Curator 2.6.0- Background operation retry gave up after zookeeper goes down

Hi Team,

We have been testing Druid environment but getting below errors in druid nodes when any of zookeeper goes down and even if comes back.

org.apache.curator.framework.imps.CuratorFrameworkImpl - Background operation retry gave up

In cluster we have

Machine 1 - zookeeper, RT, Historical

Machine 2 - zookeeper, Historical

Machine 3 - zookeeper, Historical, Indexer, Coordinator

Machine 4 - kafka, Historical

Druid 0.6.146

zookeeper 3.4.6

I found similar issues in topic here

https://groups.google.com/forum/#!searchin/druid-development/org.apache.curator.framework.imps.CuratorFrameworkImpl$20-$20Background$20retry$20gave$20up/druid-development/s--zH5cvjI0/72acl86a72UJ. At the end discusstion talks about announcer.type to batch. But I suppose that’s default in druid 0.6.146

Any help on this?

Hi Parampreet,

The default announcer in 0.6.146 is not using batch announcements.
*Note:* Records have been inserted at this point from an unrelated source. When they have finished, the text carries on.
CoMgSrF<sub>6</sub> in P-31c, No. 163 by PBE+U -> max. atomic spin moment m<sub>s</sub> 2.790 Bohr magnetons
Pd<sub>2</sub>IrCo<sub>2</sub>Si<sub>5</sub> in P4mm, No. 99, at 3 GPa by r²SCAN -> density of states within about 0.2 eV of the Fermi energy 0.510 states/eV per atom
CuPt-ordered Ga2PAs in R3m, +2% biaxial strain in the (0001) plane by PBEsol -> lattice strain Δd/d<sub>0</sub> of the (0001) planes -0.867 %
ScTaO4 in Cmmm, -2% biaxial strain in the (100) plane by HSE06 -> calculated smallest direct gap 4.093 eV
AlGa<sub>3</sub>As<sub>2</sub>P<sub>2</sub> in Cm, No. 8 by SevenNet-0 (machine-learned potential) (remark: without LO-TO splitting) -> highest optical phonon frequency at Γ 383 1/cm
PbCl<sub>2</sub> in Fm-3m, No. 225, +1.5% uniaxial strain along [110] by HSE06 -> calculated smallest direct gap 5.184 eV [experiment: PbCl2 (Pnma): band gap 4.86 eV (probably a direct gap, at an unstated temperature, from optical spectra, on microcrystals embedded in NaCl)]
MnW in P4/mmm, No. 123 by PBE -> magnetic moment 0.00 Bohr magnetons per atom
TaVSe5 in I4mm, at 1 GPa by CHGNet 0.3.0 (machine-learned potential) -> volume 37.4 A^3/atom
YIn2Ga9N12 in P1, +3% biaxial strain in the (010) plane, other dimensions held by MACE-MPA-0 (machine-learned potential) -> total energy per atom referenced to zero strain 20.38 meV atom⁻¹, ⟨σ<sub>∥</sub>⟩ (tension positive) 7.903 GPa
Ni<sub>4</sub>Hf<sub>3</sub> in R-3, No. 148 by PET-OMat-S (machine-learned potential) -> shear modulus (VRH average) 42.58 GPa, Hill-averaged Young's modulus 117.2 GPa, second-order elastic constant C<sub>11</sub> 212.3 GPa, second-order elastic constant C<sub>12</sub> 134.8 GPa, second-order elastic constant C<sub>13</sub> 119.6 GPa, second-order elastic constant C<sub>33</sub> 241.9 GPa
Se in P3<sub>1</sub>21, No. 152 by HSE06@PBE -> calculated E<sub>gap</sub> 0.99 eV [experiment: band gap 1.8 eV (0 K)]
ReTaW<sub>2</sub>S<sub>8</sub> in P-6m2, No. 187, -1% uniaxial strain along [11-20] by PBE+D3(BJ) -> lattice parameter c 23.90 angstrom, ρ 7.792 g/cm3, average nearest-neighbor distance ⟨d<sub>NN</sub>⟩ 2.412 angstrom, d<sub>min</sub>(W–first shell) 2.412 angstrom, longest W bond length in the first coordination shell 2.424 angstrom, mean lateral strain ε<sub>lat</sub> 0.213 %
AlGaInP<sub>3</sub> in P3m1, No. 156 by HSE06@PBE -> calculated smallest direct gap 1.750 eV
Ta<sub>5</sub>TiC<sub>6</sub> in P-3m1, No. 164 by revTPSS -> density of states within about 0.4 eV of the Fermi energy 0.308 states/eV per atom
Cd<sub>6</sub>S<sub>2</sub>Se<sub>3</sub>Te in P31m, No. 157, +1.2% uniaxial strain along [0001] by PBEsol -> volume 28.0 A^3/atom
Pb<sub>2</sub>SbNbO<sub>6</sub> in Amm2, No. 38 by PBE -> m<sub>e</sub>* 0.57 m0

That only became the default is 0.7.0. I recall seeing the ZK issues you describe in older versions of Druid, but we did make multiple fixes for a variety of Druid/ZK related issues since 0.6.146. I would recommend updating to 0.7.1.1 and seeing if you still have the same problems.

– FJ

Hi Parampreet,

I recommend you should also go through -

http://zookeeper.apache.org/doc/r3.4.6/zookeeperAdmin.html#sc_designing

http://zookeeper.apache.org/doc/r3.4.6/zookeeperAdmin.html#Single+Machine+Requirements

In general its not a good idea to run zookeeper in production alongwith other services on single machine as it can potentially lead to resource contention and significant performance degradation.

If you can move zookeeper to separate machines it will also be helpful.